_The task_. Can you output the records below exactly as they are written?

_Material for the task_.
DFT results

When RhPtCu6 in P-6m2 is calculated with SevenNet-l3i5 (machine-learned potential), the elastic constant C44 is 38.54 GPa.

We ran MACE-MPA-0 (machine-learned potential) on RbYHf2O6 in P4/mmm, No. 123 and found that its elastic constant C44 is 66.49 GPa, its Poisson's ratio (Hill average) is 0.281, its longitudinal speed of sound in a polycrystal is 6.101 km/s, its transverse speed of sound in a polycrystal is 3.369 km/s and its elastic Debye temperature is 465.3 K.

When ZnHg5Te6 in P31m, No. 157 is calculated with PET-OMAD-S (machine-learned potential), the elastic constant C44 is 11.74 GPa, the Poisson's ratio (Hill average) is 0.359, the longitudinal speed of sound in a polycrystal is 2.838 km/s, the transverse speed of sound in a polycrystal is 1.331 km/s and the elastic Debye temperature is 138.6 K.

We ran PET-OMat-S (machine-learned potential) on NbRuB in P-62m and found that its elastic constant C44 is 162.5 GPa, its Poisson's ratio (Hill average) is 0.308, its longitudinal speed of sound in a polycrystal is 6.737 km/s, its transverse speed of sound in a polycrystal is 3.548 km/s and its elastic Debye temperature is 509.7 K. Measurements on NbRuB (Pmma) find a Debye temperature of 468 K (from the low-temperature heat capacity).

We ran MACE-MPA-0 (machine-learned potential) on MnFePtNi in P3m1, No. 156 and found that its elastic constant C44 is 50.57 GPa, its Poisson's ratio (Hill average) is 0.306, its longitudinal speed of sound in a polycrystal is 4.387 km/s, its transverse speed of sound in a polycrystal is 2.318 km/s and its elastic Debye temperature is 331.3 K.

When Fe5CoTe6 in P-3m1, No. 164 is calculated with MACE-MPA-0 (machine-learned potential), the elastic constant C44 is 52.99 GPa, the Poisson's ratio (Hill average) is 0.156, the longitudinal speed of sound in a polycrystal is 3.746 km/s, the transverse speed of sound in a polycrystal is 2.392 km/s and the elastic Debye temperature is 296.9 K.

When AgCuSn2 in P-3m1, No. 164 is calculated with SevenNet-0 (machine-learned potential), the elastic constant C44 is 23.09 GPa and the Poisson's ratio (Hill average) is 0.441.

When wurtzite zinc telluride in P63mc, No. 186 is calculated with Stillinger-Weber (force field), the elastic constant C44 is 18.48 GPa, the Poisson's ratio (Hill average) is 0.327, the longitudinal speed of sound in a polycrystal is 3.719 km/s, the transverse speed of sound in a polycrystal is 1.887 km/s and the elastic Debye temperature is 206.5 K. In experiments on ZnTe (F-43m), the Poisson's ratio is 0.3 (isotropic average of measured elastic constants) and the longitudinal speed of sound is 3.8 km/s (298 K). In experiments on ZnTe (zincblende, F-43m), the Debye temperature is 223 K (from elastic constants, low-temperature limit).

We ran SevenNet-0 (machine-learned potential) on Ni3PdIn2 in I4mm and found that its elastic constant C44 is 5.77 GPa and its Poisson's ratio (Hill average) is 0.433.

We ran EAM (force field) on tetrataenite (NiFe) and found that its elastic constant C44 is 102.0 GPa, its Poisson's ratio (Hill average) is 0.331, its longitudinal speed of sound in a polycrystal is 4.995 km/s, its transverse speed of sound in a polycrystal is 2.512 km/s and its elastic Debye temperature is 373.4 K. In the lab, NiFe (alloy, Fm-3m) shows a Debye temperature of 419 K (from elastic constants, from low-temperature single-crystal elastic constants).

We ran PBEsol on YIr in Pm-3m, No. 221 (lattice parameters set to LuIr values) and found that its elastic constant C44 is 76.05 GPa.

When rock-salt TiN in Fm-3m is calculated with WC, the elastic constant C44 is 169.6 GPa, the Poisson's ratio (Hill average) is 0.226, the longitudinal speed of sound in a polycrystal is 10.14 km/s, the transverse speed of sound in a polycrystal is 6.033 km/s and the elastic Debye temperature is 941.8 K. Experimentally, it has a C44 of 163 GPa (cubic), a Poisson's ratio of 0.25, a longitudinal speed of sound of 9.4 km/s (Brillouin scattering), a transverse speed of sound of 5.72 km/s (Brillouin scattering) and a Debye temperature of 636 K (B1, calorimetric, computed per mole of metal atoms, not per mole of all atoms, low-temperature specific heat).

_Reply to the exercise_.
DFT results

When RhPtCu6 in P-6m2 is calculated with SevenNet-l3i5 (machine-learned potential), the elastic constant C44 is 38.54 GPa.

We ran MACE-MPA-0 (machine-learned potential) on RbYHf2O6 in P4/mmm, No. 123 and found that its elastic constant C44 is 66.49 GPa, its Poisson's ratio (Hill average) is 0.281, its longitudinal speed of sound in a polycrystal is 6.101 km/s, its transverse speed of sound in a polycrystal is 3.369 km/s and its elastic Debye temperature is 465.3 K.

When ZnHg5Te6 in P31m, No. 157 is calculated with PET-OMAD-S (machine-learned potential), the elastic constant C44 is 11.74 GPa, the Poisson's ratio (Hill average) is 0.359, the longitudinal speed of sound in a polycrystal is 2.838 km/s, the transverse speed of sound in a polycrystal is 1.331 km/s and the elastic Debye temperature is 138.6 K.

We ran PET-OMat-S (machine-learned potential) on NbRuB in P-62m and found that its elastic constant C44 is 162.5 GPa, its Poisson's ratio (Hill average) is 0.308, its longitudinal speed of sound in a polycrystal is 6.737 km/s, its transverse speed of sound in a polycrystal is 3.548 km/s and its elastic Debye temperature is 509.7 K. Measurements on NbRuB (Pmma) find a Debye temperature of 468 K (from the low-temperature heat capacity).

We ran MACE-MPA-0 (machine-learned potential) on MnFePtNi in P3m1, No. 156 and found that its elastic constant C44 is 50.57 GPa, its Poisson's ratio (Hill average) is 0.306, its longitudinal speed of sound in a polycrystal is 4.387 km/s, its transverse speed of sound in a polycrystal is 2.318 km/s and its elastic Debye temperature is 331.3 K.

When Fe5CoTe6 in P-3m1, No. 164 is calculated with MACE-MPA-0 (machine-learned potential), the elastic constant C44 is 52.99 GPa, the Poisson's ratio (Hill average) is 0.156, the longitudinal speed of sound in a polycrystal is 3.746 km/s, the transverse speed of sound in a polycrystal is 2.392 km/s and the elastic Debye temperature is 296.9 K.

When AgCuSn2 in P-3m1, No. 164 is calculated with SevenNet-0 (machine-learned potential), the elastic constant C44 is 23.09 GPa and the Poisson's ratio (Hill average) is 0.441.

When wurtzite zinc telluride in P63mc, No. 186 is calculated with Stillinger-Weber (force field), the elastic constant C44 is 18.48 GPa, the Poisson's ratio (Hill average) is 0.327, the longitudinal speed of sound in a polycrystal is 3.719 km/s, the transverse speed of sound in a polycrystal is 1.887 km/s and the elastic Debye temperature is 206.5 K. In experiments on ZnTe (F-43m), the Poisson's ratio is 0.3 (isotropic average of measured elastic constants) and the longitudinal speed of sound is 3.8 km/s (298 K). In experiments on ZnTe (zincblende, F-43m), the Debye temperature is 223 K (from elastic constants, low-temperature limit).

We ran SevenNet-0 (machine-learned potential) on Ni3PdIn2 in I4mm and found that its elastic constant C44 is 5.77 GPa and its Poisson's ratio (Hill average) is 0.433.

We ran EAM (force field) on tetrataenite (NiFe) and found that its elastic constant C44 is 102.0 GPa, its Poisson's ratio (Hill average) is 0.331, its longitudinal speed of sound in a polycrystal is 4.995 km/s, its transverse speed of sound in a polycrystal is 2.512 km/s and its elastic Debye temperature is 373.4 K. In the lab, NiFe (alloy, Fm-3m) shows a Debye temperature of 419 K (from elastic constants, from low-temperature single-crystal elastic constants).

We ran PBEsol on YIr in Pm-3m, No. 221 (lattice parameters set to LuIr values) and found that its elastic constant C44 is 76.05 GPa.

When rock-salt TiN in Fm-3m is calculated with WC, the elastic constant C44 is 169.6 GPa, the Poisson's ratio (Hill average) is 0.226, the longitudinal speed of sound in a polycrystal is 10.14 km/s, the transverse speed of sound in a polycrystal is 6.033 km/s and the elastic Debye temperature is 941.8 K. Experimentally, it has a C44 of 163 GPa (cubic), a Poisson's ratio of 0.25, a longitudinal speed of sound of 9.4 km/s (Brillouin scattering), a transverse speed of sound of 5.72 km/s (Brillouin scattering) and a Debye temperature of 636 K (B1, calorimetric, computed per mole of metal atoms, not per mole of all atoms, low-temperature specific heat).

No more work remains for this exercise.